Suppose you have a list of video IDs that you want to process.

python video_metadata.py fetch --video_ids "dQw4w9WgXcQ,9bZkp7q19f0"
  • Parameters:
    • --video_ids: A comma-separated list of YouTube video IDs.

Explanation:

  • The fetch command invokes the fetch method of the Fetcher class.
  • The --video_ids argument accepts a list of video IDs.

Fetching Metadata from a File

If you have a text file containing video IDs (one per line), you can specify the file path.

python video_metadata.py fetch --video_id_files "/path/to/video_ids.txt"
  • Parameters:
    • --video_id_files: A comma-separated list of file paths containing video IDs.

Explanation:

  • The fetch method reads video IDs from the specified file(s) and processes them.

Fetching Metadata for Video IDs Already in the Database

If you have video IDs stored in the database without metadata, you can simply run the fetch command without any parameters.

python video_metadata.py fetch

Explanation:

  • The module will fetch video IDs that are in the database but lack metadata and attempt to retrieve and store their metadata.

Sample Code for Invoking the Fetcher Programmatically

If you prefer to use the module within another Python script, you can invoke the Fetcher class directly.

import asyncio
from video_metadata import Fetcher

async def main():
    fetcher = Fetcher()
    await fetcher.fetch(
        video_ids=["dQw4w9WgXcQ"],
        video_id_files=["/path/to/video_ids.txt"],
        num_workers=5,
    )

if __name__ == "__main__":
        asyncio.run(main())

Explanation:

  • This script creates an instance of Fetcher and calls the fetch method with desired parameters.
  • It uses asyncio.run to execute the asynchronous fetch method.

Additional Notes

  • Database Operations: The module assumes that DatabaseOperations is properly configured to handle database interactions, including methods like insert_update_video_metadata, set_video_id_failed_metadata_true, and get_video_ids_without_metadata.

  • YouTube Data API Quota: The module handles the quotaExceeded error from the YouTube Data API and stops making requests when the quota is exceeded.

  • Logging: The module uses loguru for logging. Logs will be output to the console and can be configured via the LoggerConfig class.

  • Error Handling: The module includes robust error handling to manage network issues or API errors when invoking the YouTube Data API.

  • Concurrency: Adjust the --num_workers parameter according to your system's capabilities and API quota limits to optimize performance.

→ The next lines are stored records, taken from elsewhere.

Calculated properties

[HSE06@PBE] Sn₃S₄Se₂, isolated sheet: theoretical direct gap Eg,dir = 1.734 eV
[DFT-HSE06] BiNbO₄ (C2/c): optical absorption threshold at 10 per micron = 3.931 eV, reflectivity at 589 nm = 18.11 %, index of refraction at 589 nm = 2.482, extinction coefficient k at 589 nm = 0.000, index of refraction at 193 nm = 2.630, extinction coefficient k at 193 nm = 1.358
[DFT (LDA)] CH6N3O4Re (P-1), at 4 GPa: theoretical band gap = 3.00 eV
[DFT-PBEsol] Co2B (I4/mcm), +1.2% biaxial strain in the (001) plane: strain component in the direction normal to (001) = -1.273 %
[MACE-MPA-0 (machine-learned potential)] Pb4TaNbO9 (P3c1): GH = 17.84 GPa, Hill Young's modulus EH = 47.42 GPa, elastic constant C11 = 134.2 GPa, elastic constant C12 = 92.74 GPa, elastic constant C13 = 32.15 GPa, elastic constant C33 = 25.38 GPa
[DFT-PBEsol] WCo₄Rh₄ (Cm), (100) plane strained biaxially by +1%: magnetic moment per atom = 0.64 μB per atom
[DFT-PBEsol] La₂ZnSb₄ (P4̄m2), in the Y₂ZnSb₄ lattice: electronic density of states near the Fermi level (within about 0.2 eV) = 0.339 states/eV per atom
[DFT-r2SCAN] Mg₅Y (P4/mmm): ρ = 2.427 g/cm^3, avg. NN distance rNN = 3.105 Å, a = 3.521 Å, c-axis lattice parameter = 11.61 Å, closest interatomic contact involving magnesium = 3.053 Å
[DFT-PBEsol] Zn₃SSe₂ (P3m1): electron effective mass = 0.12 mₑ
[DFT-HSE06] Rb2HfClBr5 (I4mm): theoretical band gap = 4.42 eV
[PET-OMat-S (machine-learned potential)] Ba₂AgIn₄Al₃ (P4̄m2) (remark: without LO-TO splitting): highest optical phonon frequency at Γ = 252 cm⁻¹
[DFT-PBEsol] AgCrTe2 (R-3m): bulk modulus B0 = 48 GPa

Understanding the Workflow

  1. Initialization:

    • The Fetcher class initializes a QueueManager instance to manage the queues for metadata and event metadata.
    • A shutdown event is also initialized to signal when workers should stop.
  2. Adding Video IDs:

    • Video IDs provided via command-line arguments or files are added to the database if not already present.
    • The module then retrieves video IDs from the database that lack metadata.
  3. Worker Tasks:

    • Retrieve Metadata Workers:
      • Fetch video IDs without metadata from the database.
      • Use the YouTube Data API to fetch metadata for these video IDs.
      • Put the retrieved metadata into the metadata queue.
    • Save Metadata Workers:
      • Retrieve metadata from the metadata queue.
      • Save the metadata to the database using DatabaseOperations.
    • Event Metadata Workers:
      • Fetch dates that require event metadata processing.
      • Use EventFetcher to process event metadata for these dates.
  4. Asynchronous Processing:

    • All workers run asynchronously, enabling concurrent processing and efficient utilization of resources.
    • The shutdown event ensures that workers stop gracefully when there is no more work to do.
  5. Database Insertion:

    • Video metadata collected from the YouTube Data API is inserted or updated in the database for downstream tasks.

Conclusion

The video_metadata.py module provides a flexible and efficient way to collect video metadata from the YouTube Data API. By utilizing asynchronous programming and concurrent workers, it can handle large volumes of data effectively. The module is designed to be both a standalone command-line tool and a module that can be integrated into other Python applications.

Adjust the parameters and extend the functionality as needed to suit your specific use case.